The answer must consist of every line from the entries that holds the word "mean".

Stored entries

★ ★ ★ ★ ★ ★ ★

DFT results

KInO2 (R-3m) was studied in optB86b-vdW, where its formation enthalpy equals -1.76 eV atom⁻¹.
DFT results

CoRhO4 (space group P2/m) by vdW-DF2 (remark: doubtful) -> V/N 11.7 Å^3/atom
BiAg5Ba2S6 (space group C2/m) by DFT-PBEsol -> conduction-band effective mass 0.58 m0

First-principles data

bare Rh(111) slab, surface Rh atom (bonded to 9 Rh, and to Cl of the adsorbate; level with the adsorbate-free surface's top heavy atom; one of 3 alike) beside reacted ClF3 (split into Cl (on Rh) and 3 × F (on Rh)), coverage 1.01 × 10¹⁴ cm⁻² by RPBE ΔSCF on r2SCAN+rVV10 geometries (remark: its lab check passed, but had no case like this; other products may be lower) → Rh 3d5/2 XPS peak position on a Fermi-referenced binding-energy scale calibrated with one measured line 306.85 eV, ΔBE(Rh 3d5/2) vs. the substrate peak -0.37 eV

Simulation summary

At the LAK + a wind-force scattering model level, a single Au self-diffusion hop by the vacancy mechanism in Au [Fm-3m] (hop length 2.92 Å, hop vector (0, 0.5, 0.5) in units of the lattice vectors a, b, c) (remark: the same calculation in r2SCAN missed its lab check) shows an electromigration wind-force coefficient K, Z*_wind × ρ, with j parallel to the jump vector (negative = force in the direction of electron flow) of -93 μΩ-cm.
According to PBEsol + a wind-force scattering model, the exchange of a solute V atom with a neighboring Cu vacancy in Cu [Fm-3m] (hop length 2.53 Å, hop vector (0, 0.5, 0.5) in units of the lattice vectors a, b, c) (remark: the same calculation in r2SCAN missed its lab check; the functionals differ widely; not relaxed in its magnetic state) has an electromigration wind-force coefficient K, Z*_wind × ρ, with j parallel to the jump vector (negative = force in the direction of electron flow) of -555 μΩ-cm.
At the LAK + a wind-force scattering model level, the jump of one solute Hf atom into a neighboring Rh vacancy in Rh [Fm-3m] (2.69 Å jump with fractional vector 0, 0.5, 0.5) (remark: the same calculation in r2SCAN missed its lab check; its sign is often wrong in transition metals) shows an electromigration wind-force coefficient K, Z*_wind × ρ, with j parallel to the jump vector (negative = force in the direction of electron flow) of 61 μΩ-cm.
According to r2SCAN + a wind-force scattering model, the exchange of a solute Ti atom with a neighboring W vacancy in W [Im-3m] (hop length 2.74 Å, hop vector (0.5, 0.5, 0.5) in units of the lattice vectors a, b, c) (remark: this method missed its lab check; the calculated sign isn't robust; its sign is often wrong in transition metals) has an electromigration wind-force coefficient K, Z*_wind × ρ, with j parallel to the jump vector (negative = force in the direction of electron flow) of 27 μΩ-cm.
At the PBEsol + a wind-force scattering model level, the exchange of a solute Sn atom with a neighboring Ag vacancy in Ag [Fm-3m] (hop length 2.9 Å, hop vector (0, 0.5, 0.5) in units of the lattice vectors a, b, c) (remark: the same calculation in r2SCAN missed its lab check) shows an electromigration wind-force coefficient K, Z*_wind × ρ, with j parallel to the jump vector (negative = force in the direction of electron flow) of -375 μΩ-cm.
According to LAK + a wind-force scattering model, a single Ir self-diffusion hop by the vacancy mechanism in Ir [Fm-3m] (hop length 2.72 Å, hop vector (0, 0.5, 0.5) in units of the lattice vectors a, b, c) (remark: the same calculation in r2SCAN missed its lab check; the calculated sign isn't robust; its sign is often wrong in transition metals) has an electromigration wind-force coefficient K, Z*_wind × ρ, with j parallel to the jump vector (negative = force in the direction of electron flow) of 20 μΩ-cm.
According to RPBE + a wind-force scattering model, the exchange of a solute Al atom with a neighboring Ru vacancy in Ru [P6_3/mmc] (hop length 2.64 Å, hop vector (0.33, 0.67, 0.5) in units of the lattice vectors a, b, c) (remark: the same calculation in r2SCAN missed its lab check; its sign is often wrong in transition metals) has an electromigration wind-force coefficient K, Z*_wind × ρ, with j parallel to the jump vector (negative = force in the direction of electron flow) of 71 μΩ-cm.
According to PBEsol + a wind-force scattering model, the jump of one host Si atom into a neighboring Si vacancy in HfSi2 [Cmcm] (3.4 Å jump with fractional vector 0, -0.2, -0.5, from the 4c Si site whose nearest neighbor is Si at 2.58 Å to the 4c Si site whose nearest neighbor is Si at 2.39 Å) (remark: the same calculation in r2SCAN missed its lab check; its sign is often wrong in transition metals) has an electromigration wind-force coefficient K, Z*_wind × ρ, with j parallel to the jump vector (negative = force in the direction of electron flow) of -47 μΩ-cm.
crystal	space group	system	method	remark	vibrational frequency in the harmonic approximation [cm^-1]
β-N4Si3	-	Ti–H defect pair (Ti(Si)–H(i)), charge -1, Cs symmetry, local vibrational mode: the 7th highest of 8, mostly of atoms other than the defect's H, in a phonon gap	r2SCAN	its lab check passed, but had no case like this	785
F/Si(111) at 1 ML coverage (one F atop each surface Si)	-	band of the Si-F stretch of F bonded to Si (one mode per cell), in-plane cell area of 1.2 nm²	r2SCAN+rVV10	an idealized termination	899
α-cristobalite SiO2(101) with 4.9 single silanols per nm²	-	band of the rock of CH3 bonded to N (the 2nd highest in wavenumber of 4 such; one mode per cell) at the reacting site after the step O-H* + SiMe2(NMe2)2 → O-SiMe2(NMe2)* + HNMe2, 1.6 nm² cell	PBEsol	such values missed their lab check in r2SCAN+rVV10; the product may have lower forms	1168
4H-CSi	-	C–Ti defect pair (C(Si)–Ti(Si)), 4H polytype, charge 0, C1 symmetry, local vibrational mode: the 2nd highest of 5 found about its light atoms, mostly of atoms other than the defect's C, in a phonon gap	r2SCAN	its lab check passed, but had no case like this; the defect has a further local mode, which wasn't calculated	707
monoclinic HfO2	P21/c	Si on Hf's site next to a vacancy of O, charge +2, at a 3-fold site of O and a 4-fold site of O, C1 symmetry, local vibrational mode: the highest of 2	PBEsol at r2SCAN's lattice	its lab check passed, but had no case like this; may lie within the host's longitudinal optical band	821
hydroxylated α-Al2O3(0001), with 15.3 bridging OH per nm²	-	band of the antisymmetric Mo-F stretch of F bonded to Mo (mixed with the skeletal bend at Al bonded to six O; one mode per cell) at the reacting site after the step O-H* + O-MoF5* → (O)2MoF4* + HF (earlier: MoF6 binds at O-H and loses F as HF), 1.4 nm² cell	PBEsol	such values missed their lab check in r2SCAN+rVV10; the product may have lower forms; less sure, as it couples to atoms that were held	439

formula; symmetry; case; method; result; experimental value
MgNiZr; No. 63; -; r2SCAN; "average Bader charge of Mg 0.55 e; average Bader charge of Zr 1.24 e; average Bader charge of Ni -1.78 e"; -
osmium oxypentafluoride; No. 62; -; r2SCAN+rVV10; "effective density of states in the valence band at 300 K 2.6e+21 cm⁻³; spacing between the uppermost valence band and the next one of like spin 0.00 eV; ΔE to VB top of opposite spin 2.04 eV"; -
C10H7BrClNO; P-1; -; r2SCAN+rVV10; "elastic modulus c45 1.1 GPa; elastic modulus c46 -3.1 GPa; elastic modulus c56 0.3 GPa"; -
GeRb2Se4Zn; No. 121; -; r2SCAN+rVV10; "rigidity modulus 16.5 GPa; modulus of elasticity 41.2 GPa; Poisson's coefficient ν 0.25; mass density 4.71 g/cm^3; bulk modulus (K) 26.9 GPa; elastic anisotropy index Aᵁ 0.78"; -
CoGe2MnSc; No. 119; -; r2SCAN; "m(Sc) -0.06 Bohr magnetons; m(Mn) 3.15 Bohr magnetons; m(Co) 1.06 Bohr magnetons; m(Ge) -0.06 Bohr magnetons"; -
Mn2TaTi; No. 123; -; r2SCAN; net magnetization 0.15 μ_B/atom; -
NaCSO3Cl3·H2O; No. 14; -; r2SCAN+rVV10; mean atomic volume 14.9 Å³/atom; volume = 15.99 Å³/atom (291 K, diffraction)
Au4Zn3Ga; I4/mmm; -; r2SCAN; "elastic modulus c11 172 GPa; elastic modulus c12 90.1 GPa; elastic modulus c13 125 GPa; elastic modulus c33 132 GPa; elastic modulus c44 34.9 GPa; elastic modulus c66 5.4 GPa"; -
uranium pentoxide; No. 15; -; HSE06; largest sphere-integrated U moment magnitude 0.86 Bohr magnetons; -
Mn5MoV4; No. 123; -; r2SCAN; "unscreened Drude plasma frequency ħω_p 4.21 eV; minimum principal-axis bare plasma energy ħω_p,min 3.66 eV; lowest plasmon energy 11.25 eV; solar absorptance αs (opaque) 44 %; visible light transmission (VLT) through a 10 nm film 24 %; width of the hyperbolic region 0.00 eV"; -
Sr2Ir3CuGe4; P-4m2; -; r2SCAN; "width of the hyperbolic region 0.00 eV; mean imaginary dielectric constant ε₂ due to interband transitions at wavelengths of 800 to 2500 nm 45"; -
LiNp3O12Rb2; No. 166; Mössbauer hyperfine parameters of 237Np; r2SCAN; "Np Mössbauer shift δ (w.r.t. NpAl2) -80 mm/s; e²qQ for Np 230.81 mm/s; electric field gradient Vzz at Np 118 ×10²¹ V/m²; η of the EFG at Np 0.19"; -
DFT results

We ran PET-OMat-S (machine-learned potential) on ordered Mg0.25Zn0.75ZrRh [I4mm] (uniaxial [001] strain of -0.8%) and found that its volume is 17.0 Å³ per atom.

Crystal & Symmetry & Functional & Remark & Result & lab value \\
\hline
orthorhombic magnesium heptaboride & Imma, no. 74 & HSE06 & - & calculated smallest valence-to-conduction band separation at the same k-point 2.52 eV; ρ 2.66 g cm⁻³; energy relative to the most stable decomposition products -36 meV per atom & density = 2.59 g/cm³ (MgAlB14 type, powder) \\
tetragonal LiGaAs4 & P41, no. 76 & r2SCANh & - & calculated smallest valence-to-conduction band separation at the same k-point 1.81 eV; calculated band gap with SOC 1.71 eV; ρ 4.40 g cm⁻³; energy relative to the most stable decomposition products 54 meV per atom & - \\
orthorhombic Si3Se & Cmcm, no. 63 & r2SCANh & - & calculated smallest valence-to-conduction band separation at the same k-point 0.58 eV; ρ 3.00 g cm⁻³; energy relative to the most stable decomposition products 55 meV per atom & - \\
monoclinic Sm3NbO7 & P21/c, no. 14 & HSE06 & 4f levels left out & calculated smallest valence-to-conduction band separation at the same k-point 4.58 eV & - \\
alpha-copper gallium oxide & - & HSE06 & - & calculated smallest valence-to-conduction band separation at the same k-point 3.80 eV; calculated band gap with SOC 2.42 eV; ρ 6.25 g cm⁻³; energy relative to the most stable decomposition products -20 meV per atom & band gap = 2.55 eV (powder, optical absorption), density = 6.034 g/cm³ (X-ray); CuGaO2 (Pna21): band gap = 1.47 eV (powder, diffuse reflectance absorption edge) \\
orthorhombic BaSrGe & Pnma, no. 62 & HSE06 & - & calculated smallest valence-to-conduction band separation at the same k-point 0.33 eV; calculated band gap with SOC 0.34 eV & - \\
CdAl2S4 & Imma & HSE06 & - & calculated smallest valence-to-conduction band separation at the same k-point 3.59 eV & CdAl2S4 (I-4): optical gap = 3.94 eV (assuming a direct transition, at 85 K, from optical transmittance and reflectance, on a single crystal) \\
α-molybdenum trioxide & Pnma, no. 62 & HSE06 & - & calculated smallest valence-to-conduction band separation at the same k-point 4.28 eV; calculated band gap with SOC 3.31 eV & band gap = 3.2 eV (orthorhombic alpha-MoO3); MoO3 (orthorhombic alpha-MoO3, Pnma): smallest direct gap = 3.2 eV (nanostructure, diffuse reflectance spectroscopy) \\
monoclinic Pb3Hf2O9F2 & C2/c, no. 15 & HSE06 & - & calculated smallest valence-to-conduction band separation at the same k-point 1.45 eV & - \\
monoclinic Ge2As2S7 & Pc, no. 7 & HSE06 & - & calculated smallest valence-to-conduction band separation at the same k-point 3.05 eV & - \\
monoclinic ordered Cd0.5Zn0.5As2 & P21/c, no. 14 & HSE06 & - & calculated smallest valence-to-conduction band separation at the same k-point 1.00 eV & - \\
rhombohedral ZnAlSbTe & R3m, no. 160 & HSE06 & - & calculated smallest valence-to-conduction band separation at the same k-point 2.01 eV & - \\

★ ★ ★ ★ ★ ★ ★

WRITTEN ANSWER:
NaCSO3Cl3·H2O; No. 14; -; r2SCAN+rVV10; mean atomic volume 14.9 Å³/atom; volume = 15.99 Å³/atom (291 K, diffraction)
Sr2Ir3CuGe4; P-4m2; -; r2SCAN; "width of the hyperbolic region 0.00 eV; mean imaginary dielectric constant ε₂ due to interband transitions at wavelengths of 800 to 2500 nm 45"; -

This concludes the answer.